Hacking Your Education
Ditch the Lectures, Save Tens of Thousands, and Learn More Than Your Peers Ever Will
by Dale J. Stephens
There are several famous and staggeringly successful college dropouts, including Mark Zuckerberg, Bill Gates and Larry Ellison. You may not end up with fat wallets like them, but Dale Stephens says you can find a different education path.
Stephens, founder of UnCollege.org and author of a new book, Hacking Your Education, challenges people to learn differently, away from a school campus.
"When you think about education as an investment, you have to think about what the return is going to be," Stephens tells NPR's Renee Montagne.
Stephens points to an alternative self-education system by taking responsibility for learning on your own and using networking to your advantage. He also says school just isn't for everyone.
"I left school because I didn't feel like school was an environment that left me free to learn," says Stephens, who dropped out of college.
His book explores why and how to ditch the cost of tuition and find a personal educational system.
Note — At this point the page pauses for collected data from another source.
DFT results

Q: What does HSE give for a Sc dopant on a Ru site (Sc_Ru) in SrRuO3 (space group I4/mcm, tetragonal) (1 in 8)?
A: The density of states within about 0.4 eV of the Fermi level is 0.075 states/eV per atom, the spin polarisation near the Fermi level is -99.60 %, the net spin moment of the cell is 15 μB and the largest spin moment on one atom is 1.617 μB.

Task: estimate the r²SCAN result for Zr6RhBi2 (space group P-62m, hexagonal).
Answer: density of states within about 0.4 eV of the Fermi level 0.765 states/eV per atom

Task: estimate the vdW-DF-cx result for Ti4AuInN2 (space group P-6m2, hexagonal).
Answer: density of states within about 0.4 eV of the Fermi level 0.551 states/eV per atom

Q: What does GGA-PBEsol give for a N dopant on an O site (N_O) (next to 2 Al and 1 Ru) in RuAlO4 (space group P2_1/c, monoclinic) (1 in 24)?
A: The density of states within about 0.4 eV of the Fermi level is 0.530 states/eV per atom, the spin polarisation near the Fermi level is -12.16 %, the net spin moment of the cell is 2.689 μB and the largest spin moment on one atom is 0.561 μB.

Q: What does HSE give for a Fe dopant on a Co site (Fe_Co) (6-fold site) in Mg2LaCo9 (space group R-3m, rhombohedral) (11.1% Fe)?
A: The density of states within about 0.4 eV of the Fermi level is 0.457 states/eV per atom, the spin polarisation near the Fermi level is -39.97 %, the net spin moment of the cell is 16.61 μB and the largest spin moment on one atom is 3.164 μB.

Q: What does optB88-vdW give for ScAuAl (space group P-62c)?
A: The density of states within about 0.4 eV of the Fermi level is 0.453 states/eV per atom.

Q: What does HSE give for a neutral P vacancy defect (Vac_P) in Y8GaP3Se4 (space group R-3m, rhombohedral) (32-atom cell)?
A: The density of states within about 0.4 eV of the Fermi level is 0.287 states/eV per atom.

Task: estimate the GGA-PBEsol result for Eu3Cu2Zn2P4 (space group P-3m1, trigonal).
Answer: density of states within about 0.4 eV of the Fermi level 1.746 states/eV per atom, spin polarisation near the Fermi level 94.56 % and largest spin moment on one atom 6.768 μB

Q: What does DFT-LDA give for a neutral Mo-on-Ta antisite (Mo_Ta) in TaNb2W4Mo (space group Pmmm, orthorhombic) (32-atom cell)?
A: The density of states within about 0.4 eV of the Fermi level is 0.515 states/eV per atom.

Task: estimate the PBEsol+D3(BJ) result for UIrSi (space group Pnma, orthorhombic).
Answer: density of states within about 0.4 eV of the Fermi level 1.705 states/eV per atom, spin polarisation near the Fermi level 42.95 % and largest spin moment on one atom 0.999 μB

Task: estimate the vdW-DF3-opt2 result for a Tl dopant on an Al site (Tl_Al) in TiNi2Al (space group P6_3/mmc, hexagonal) (1 in 8).
Answer: density of states within about 0.4 eV of the Fermi level 0.703 states/eV per atom

Task: estimate the MS2 result for Ca2RhPd3Ge4 (space group P-4m2, tetragonal).
Answer: density of states within about 0.4 eV of the Fermi level 0.443 states/eV per atom

Q: What does rMS-RPBEl give for Ni substituting for Ru (site 3 of 3) in Ru5Co2 (space group R-3m) (20% Ni)?
A: The density of states within about 0.4 eV of the Fermi level is 1.139 states/eV per atom, the spin polarisation near the Fermi level is -9.87 %, the net spin moment of the cell is 3.364 μB and the largest spin moment on one atom is 1.809 μB.

Q: What does HSE give for a Si dopant on an Al site (Si_Al) in SrGa2Al (space group Pnma, orthorhombic) (1 in 8)?
A: The density of states within about 0.4 eV of the Fermi level is 0.223 states/eV per atom.

Q: What does GGA-PBEsol give for CrCoAl5 (space group P4/mmm, tetragonal)?
A: The density of states within about 0.4 eV of the Fermi level is 0.475 states/eV per atom, the spin polarisation near the Fermi level is 11.77 % and the largest spin moment on one atom is 2.380 μB.

Q: What does GGA-PBEsol give for a Hf dopant on a Ti site (Hf_Ti) in Ti2NbAl9 (space group I4/mmm, tetragonal) (1 in 8) (remark: doubtful: it relaxed to a cell whose proportions differ from the given one's by over 8%)?
A: The density of states within about 0.4 eV of the Fermi level is 0.347 states/eV per atom.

On what "hacking your education" means, and how people learn
"Hacking your education is about figuring out how to create an education for yourself. There are all these different parts of an education that are currently just given to us. And hacking your education is figuring out how to find the mentors, how to build the network, how to find the content and put those together in a package that works for you. One of the great myths of the school system is that we tell people that everyone should learn exactly the same thing and exactly the same way, at roughly exactly the same speed. And that's just not true. People learn in different ways, at different speeds, at different times. And so hacking your education allows you to learn what, when, how and where you want."
On leaving the college experience behind
"For anyone in college today, just going to college is not going to be enough, right? The competition for a job is insanely furious. We keep hearing about the extent to which there's a gap in skills between what people learn and what companies are actually hiring for. And whether you go to college or not, it's your responsibility to figure out what it is that you need to learn, and how you can learn those things so that you can get a job after school."
On figuring out whether or not to go to college
"It's an even bigger gamble to ... commit to four years into an institution, when the average student graduates with $27,000 in debt, which is an astronomical amount of debt to be saddled with, as you're coming out and trying to find an entry-level job and being forced to pay off that debt. If college were free, this would be an entirely different question, right? But when you're faced with the economic reality of how much college costs and how little self-directed learning costs, I think the cost is fairly low. College is not going away anytime soon. If you want to go back, it will always be there. But the cost of taking a year to learn for yourself is nothing."